Question: Water rises to a height h in a capillary tube of a certain diameter. This capillary tube is replaced...

Question

Water rises to a height h in a capillary tube of a certain diameter. This capillary tube is replaced by a similar tube of half the diameter. Now the water will rise to a height of
A. 4h
B. 3h
C. 2h
D. h

Answer 1

Solution

As a first step, you could recall the expression for surface tension for the liquid in a capillary tube. From that expression, you will understand the relation between the height at which the liquid rises in a capillary tube with the radius of the capillary tube. Now you could apply this relation to both the given cases and thus determine the answer.

Formula used:
Surface tension,
$\gamma =\dfrac{rh\rho g}{2\cos \theta }$

Complete step-by-step solution
In the question, we are given the height at which water rises in a capillary tube of a certain diameter.

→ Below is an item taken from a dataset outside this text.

First-principles data

CoCuSi2 (space group Pmn2_1), -2.25% biaxial strain parallel to (100) by PBE (remark: doubtful) -> strain normal to the (100) plane 2.804 %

Now the capillary tube is replaced by a similar tube of half the diameter of the previous tube. We are asked to find the height at which water will rise.
In order to answer this let us recall the expression for a surface of the liquid in a capillary tube which is given by,
$\gamma =\dfrac{rh\rho g}{2\cos \theta }$
$\Rightarrow h=\dfrac{2\gamma \cos \theta }{r\rho g}$
Where, h is the height at which the liquid rises in the capillary, $\gamma$ is the surface tension of the liquid, r is the radius of the capillary tube, $\rho$ is the density of the liquid, g is the acceleration due to gravity and $\theta$ is the angle of contact with the surface.
From this relation we see that the height at which the liquid rises in the capillary is inversely proportional to the radius of the capillary tube, that is,
$h\propto \dfrac{1}{r}$
Let the diameter of the first capillary tube be ${{d}_{1}}$ , its radius be ${{r}_{1}}$ and the height at which the liquid rises in the tube be ${{h}_{1}}$ , then,
${{h}_{1}}\propto \dfrac{1}{{{r}_{1}}}$
But,
${{r}_{1}}=\dfrac{{{d}_{1}}}{2}$
So,
${{h}_{1}}\propto \dfrac{2}{{{d}_{1}}}$ ……………………………………………. (1)
Now, let the diameter of the second capillary tube be ${{d}_{2}}$ , its radius be ${{r}_{2}}$ and the height at which the liquid rises in the tube be ${{h}_{2}}$ , then,
${{h}_{2}}\propto \dfrac{1}{{{r}_{2}}}$
But,
${{r}_{2}}=\dfrac{{{d}_{2}}}{2}$
Also,
${{d}_{2}}=\dfrac{{{d}_{1}}}{2}$
Then,
${{h}_{2}}\propto \dfrac{4}{{{d}_{1}}}$ ………………………………………………………… (2)
Combining (1) and (2), we get,
$\dfrac{{{h}_{1}}}{{{h}_{2}}}=\dfrac{\dfrac{2}{{{d}_{1}}}}{\dfrac{4}{{{d}_{1}}}}$
$\Rightarrow \dfrac{{{h}_{1}}}{{{h}_{2}}}=\dfrac{1}{4}$
$\therefore {{h}_{2}}=4{{h}_{1}}$
But in the question ${{h}_{1}}$ is given as h, therefore, the height at which the water will rise for a similar tube of half the diameter is found to be 4h. Hence, option A is the right answer.

Note: The rise and fall of liquid in capillary tubes can be explained by the existence of pressure difference. The liquid surface is known to be flat when the pressure difference between the liquid side and the vapor side is zero. When the concave surface the pressure on the vapor side is more and for the convex liquid surface the pressure on the liquid side is more.